**EXERCISE AIM**
Reproduce the entries in full, with no changes.

***** RECORDS FOR THE EXERCISE

Relaxed crystal structures

CoAs (Pnma), relaxed in PBE:
{"group": "Pnma", "cell": {"a": 5.263, "b": 3.496, "c": 5.861}, "sites": [["Co", "4c", 0.0003, 0.25, 0.2006], ["As", "4c", 0.2012, 0.25, 0.5884]]}

MnAs (Pnma), relaxed in PBE:
{"group": "Pnma", "cell": {"a": 5.538, "b": 3.426, "c": 6.012}, "sites": [["Mn", "4c", 0.0034, 0.25, 0.1893], ["As", "4c", 0.1957, 0.25, 0.5818]]}

CoPt (Pnma), relaxed in PBE:
{"group": "Pnma", "cell": {"a": 4.686, "b": 4.322, "c": 5.346}, "sites": [["Co", "4c", 0.0783, 0.25, 0.1257], ["Pt", "4c", 0.0957, 0.25, 0.6245]]}

NiPt (Pnma), relaxed in PBE:
{"group": "Pnma", "cell": {"a": 4.662, "b": 4.387, "c": 5.276}, "sites": [["Ni", "4c", 0.0854, 0.25, 0.1275], ["Pt", "4c", 0.0991, 0.25, 0.6238]]}

CoPd (Pnma), relaxed in PBE:
{"group": "Pnma", "cell": {"a": 4.649, "b": 4.306, "c": 5.331}, "sites": [["Co", "4c", 0.0742, 0.25, 0.1261], ["Pd", "4c", 0.0946, 0.25, 0.6236]]}

FeNi (Pnma), relaxed in PBE:
{"group": "Pnma", "cell": {"a": 4.409, "b": 4.118, "c": 5.004}, "sites": [["Fe", "4c", 0.1005, 0.25, 0.1212], ["Ni", "4c", 0.0863, 0.25, 0.6248]]}
Relaxed structures: K2GeF6

In K2GeF6, a fraction x of the K atoms was replaced by Cs. Every composition used one cell of 9 atoms with 2 of these sites, and the atoms and the lattice relaxed.

K2GeF6 (P-3m1), relaxed in LDA (Quantum ESPRESSO):
{"group": "P-3m1", "cell": {"a": 5.462, "c": 4.451}, "sites": [["F", "6i", 0.158, 0.316, 0.2256], ["Ge", "1a", 0, 0, 0], ["K", "2d", "1/3", "2/3", 0.701]]}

**********

**SOLUTION BELOW**
Relaxed crystal structures

CoAs (Pnma), relaxed in PBE:
{"group": "Pnma", "cell": {"a": 5.263, "b": 3.496, "c": 5.861}, "sites": [["Co", "4c", 0.0003, 0.25, 0.2006], ["As", "4c", 0.2012, 0.25, 0.5884]]}

MnAs (Pnma), relaxed in PBE:
{"group": "Pnma", "cell": {"a": 5.538, "b": 3.426, "c": 6.012}, "sites": [["Mn", "4c", 0.0034, 0.25, 0.1893], ["As", "4c", 0.1957, 0.25, 0.5818]]}

CoPt (Pnma), relaxed in PBE:
{"group": "Pnma", "cell": {"a": 4.686, "b": 4.322, "c": 5.346}, "sites": [["Co", "4c", 0.0783, 0.25, 0.1257], ["Pt", "4c", 0.0957, 0.25, 0.6245]]}

NiPt (Pnma), relaxed in PBE:
{"group": "Pnma", "cell": {"a": 4.662, "b": 4.387, "c": 5.276}, "sites": [["Ni", "4c", 0.0854, 0.25, 0.1275], ["Pt", "4c", 0.0991, 0.25, 0.6238]]}

CoPd (Pnma), relaxed in PBE:
{"group": "Pnma", "cell": {"a": 4.649, "b": 4.306, "c": 5.331}, "sites": [["Co", "4c", 0.0742, 0.25, 0.1261], ["Pd", "4c", 0.0946, 0.25, 0.6236]]}

FeNi (Pnma), relaxed in PBE:
{"group": "Pnma", "cell": {"a": 4.409, "b": 4.118, "c": 5.004}, "sites": [["Fe", "4c", 0.1005, 0.25, 0.1212], ["Ni", "4c", 0.0863, 0.25, 0.6248]]}
Relaxed structures: K2GeF6

In K2GeF6, a fraction x of the K atoms was replaced by Cs. Every composition used one cell of 9 atoms with 2 of these sites, and the atoms and the lattice relaxed.

K2GeF6 (P-3m1), relaxed in LDA (Quantum ESPRESSO):
{"group": "P-3m1", "cell": {"a": 5.462, "c": 4.451}, "sites": [["F", "6i", 0.158, 0.316, 0.2256], ["Ge", "1a", 0, 0, 0], ["K", "2d", "1/3", "2/3", 0.701]]}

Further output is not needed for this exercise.